And then, well, my usual programs began running.  I messed up a step.  Fell off of balance.  I lost concentration and ergo connection.  But Ivan wasn’t going to let me off the hook so easily.   He was like, “You doing so well, then you gone again.  You show me a little bit of your world, then you shut the window again.  Why you shut the window?”

I didn’t have time to respond.  Ivan grabbed my hand and pointed upwards.  The studio where we were practicing is decorated like a beach get-away and there are a bunch of floaty rings and beach balls hanging from the ceiling.  He pointed to one of the floating rings and said, “You only show me a little peep hole into your world.  Why you do that?  Your world is so bright and colorful.  Share it.”

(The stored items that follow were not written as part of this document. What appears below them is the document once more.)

compound & symmetry & system & method & remark & result & measured \\
\hline
SnGeSi8 & Imm2 & - & DFT-HSE06 & - & calculated min. direct gap 0.827 eV & - \\
C6H2I4 & P21/c, monoclinic & - & rVV10 & - & D_calc 3.900 g/cm3; mean distance to the closest neighbouring atom 1.541 angstrom; lattice parameter a 4.286 angstrom; unit-cell edge length b 11.79 angstrom; length of lattice vector c 10.08 angstrom; lattice angle β of the conventional cell 103.7 degrees & - \\
Sn3SeTe2 & P-3m1, trigonal & P-3m1 chemical order, 17% hetero-pairs & PET-OMat-S (machine-learned potential) & - & formation enthalpy -0.34 eV atom⁻¹ & - \\
Li2NbF6 & P-31m, trigonal & - & DFT-r2SCAN & - & volume 10.7 Å3/atom & volume 10.95 Å³/atom (diffraction) \\
ZrNi4Au4 & I4/mmm, tetragonal & - & DFT (LDA) & doubtful: it includes the strain energy of another functional's geometry & formation enthalpy -0.05 eV atom⁻¹ & - \\
C8H6S2 & P21/c, monoclinic & - & GW (G0W0@PBEsol) & - & calculated bandgap energy 4.32 eV & - \\
C16H12O2Se9 & P-1, triclinic & - & rVV10 & - & calculated bandgap energy 1.05 eV & - \\
Sr2PtZn & R3m, rhombohedral & - & PET-MAD-S 1.6 (machine-learned potential) & - & elastic stiffness c44 13.31 GPa; isotropic Poisson ratio (VRH) 0.305; polycrystalline longitudinal sound velocity 3.171 km s⁻¹; S-wave velocity of the polycrystalline material 1.680 km s⁻¹; Debye temperature derived from elastic moduli 173.7 K & - \\
Al7PSb6 & I-4m2 & +1.5% uniaxial strain along [100] & N12 & - & strain energy per atom 1.631 meV/atom; longitudinal stress in uniaxial tension (+) or compression (−) 1.292 GPa & - \\
K3SeO4F & I4/mcm, tetragonal & sheared by +1.5% between the [100] and [001] axes & DFT-r2SCAN & - & mean distance to the closest neighbouring atom 2.120 angstrom; shortest bond length from Se to its first coordination sphere 1.654 angstrom; distance from selenium to the furthest atom in its first coordination sphere 1.655 angstrom & - \\
MgPt2Si2 & Cmcm, orthorhombic & - & MACE-MPA-0 (machine-learned potential) & - & bulk modulus 142 GPa & - \\
Y4Ag2ZnGa & R-3m, rhombohedral & - & r2SCAN+rVV10 & - & formation enthalpy -0.45 eV atom⁻¹ & - \\
LiTaO2 & R3m, rhombohedral & - & DFT-PBEsol & - & lattice parameter a 2.879 angstrom; length of lattice vector c 15.94 angstrom; D_calc 9.573 g/cm3; mean distance to the closest neighbouring atom 2.102 angstrom & - \\
YCoMn & Pmma, orthorhombic & - & DFT-HSE06 & - & volume 17.1 Å3/atom & - \\
CaZrSeO6 & P312, trigonal & biaxial ε_∥ = +1.6%, (11-20) plane & DFT-HSE06 & - & calculated bandgap energy 3.89 eV & - \\
Y2Ti2Rh3 & R-3m, rhombohedral & - & MACE-MPA-0 (machine-learned potential) & - & Hill shear modulus 30.76 GPa; Hill-averaged Young's modulus 78.06 GPa; elastic stiffness c11 152.5 GPa; elastic stiffness c12 69.84 GPa; elastic stiffness c13 44.60 GPa; elastic stiffness c33 39.32 GPa & - \\
Ni3Sb & Pm-3m, cubic & - & RPA@r2SCAN & - & formation enthalpy -0.13 eV atom⁻¹ & Ni3Sb (δ, Pmmn): formation enthalpy -75.3 kJ/mol \\
Mo4AlGeC2 & P-6m2, hexagonal & - & HSEsol & - & calculated bandgap energy 0.00 eV & - \\
CHP5O3 & Cc, monoclinic & - & TASK & doubtful & hole effective mass m_h* harmonically averaged over directions 1.347 m_0 & - \\
SrB2PtO6 & R-3, rhombohedral & - & DFT-PBEsol & - & Debye temperature derived from elastic moduli 419.5 K & - \\
MoIr2 & P6/mmm, hexagonal & - & WC & - & DOS within ~0.2 eV of E_F 0.949 states/eV per atom; mean carrier speed at the Fermi energy 5.203 10⁵ m/s & - \\
ZrTiS6 & P-1 & - & HSE06+D3(BJ) & - & electron effective mass m* 0.77 m_0 & - \\
CV2 & P-3m1 & +1% biaxial strain in the (11-20) plane & AM05 & - & DOS within ~0.2 eV of E_F 0.521 states/eV per atom; mean carrier speed at the Fermi energy 2.108 10⁵ m/s & - \\
Lu2Pd5B4 & Fmmm, orthorhombic & - & r2SCAN+SOC & - & volume 13.4 Å3/atom & - \\
Ir2Pb & Pnma & - & DFT-r2SCAN & - & formation enthalpy 0.51 eV atom⁻¹ & - \\
Hg3Zn3S4Se2 & P3m1, trigonal & - & SOGGA11 & doubtful: it includes the strain energy of another functional's geometry & formation enthalpy -0.34 eV atom⁻¹ & - \\
C14 YOs2 & P63/mmc & +2.4% biaxial strain in the (0001) plane & DFT-PBEsol & - & volume 17.8 Å3/atom & - \\
KClF6 & R-3m & +1.6% biaxial strain in the (11-20) plane & DFT-HSE06 & - & lattice parameter a 5.477 angstrom; length of lattice vector c 15.11 angstrom; D_calc 2.424 g/cm3; mean distance to the closest neighbouring atom 1.933 angstrom; shortest bond length from K to its first coordination sphere 3.067 angstrom; distance from potassium to the furthest atom in its first coordination sphere 3.130 angstrom & - \\
Pd2CuIn & P4/mmm, tetragonal & - & MS1 & - & volume 15.0 Å3/atom & - \\
TaFe2Al & P4/mmm, tetragonal & - & DFT-PBEsol & - & elastic stiffness c44 112.4 GPa; isotropic Poisson ratio (VRH) 0.266; polycrystalline longitudinal sound velocity 6.082 km s⁻¹; S-wave velocity of the polycrystalline material 3.434 km s⁻¹; Debye temperature derived from elastic moduli 488.1 K & - \\
Ga2TeSe & P-3m1, trigonal & under 2 GPa & HSE06+D3 & - & volume 26.0 Å3/atom & - \\
Ga5PAs4 & Imm2, orthorhombic & biaxial ε_∥ = -1.5%, (001) plane & DFT (LDA) & - & calculated min. direct gap 0.739 eV & GaP0.2As0.8 (alloy, F-43m): band gap 1.67 eV (polycrystal, 1e+17 carriers per cm³, 300 K, direct, electroreflectance) \\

Inside, I was processing all this.  Like, really, I thought, you actually want to see what’s going on inside me?  You are actually interested?  I have to come clear here and say that so much of my defenses and hiding have to do with not feeling good enough, feminine enough, pretty enough, and sexy enough to really be worth being seen.  And, a lot of that has to do with my physical appearance.  Like, I will connect and show myself to a point, the point where it is comfortable, the point where I’m still holding a person at arm’s length.  I’m still blocking access to the inner sanctum of my essence, if you will, because I allow my personal demons and insecurities to get in the way.

But Ivan seemed so genuine, and we’ve been dancing together for  like 10 months or so, and he’s become a trusted friend.  If I were to let someone in, really in, wouldn’t he be a good choice?  In the context of dancing, of course!  So something inside me decided in that moment to just let go.  And I did.  And we connected.  I’ve never looked that clearly, directly, and openly into Ivan’s eyes.  You know, one of them is half a different color.  Anyways, he’s always been there, been available.  I’ve been the one not open.  So when I decided to connect, really connect, he was right there ready for me.

“Wow.”  I said.

Honestly, I don’t know that I can fully capture the feeling of that experience in words.  All I can say, is that there was an entirely different quality to our movements.  We were in unison.  I could almost tell what he was going to do before he did it.  I began to tear up.  It brought up some emotion inside me.  Perhaps because I felt vulnerable.  Perhaps because it felt good.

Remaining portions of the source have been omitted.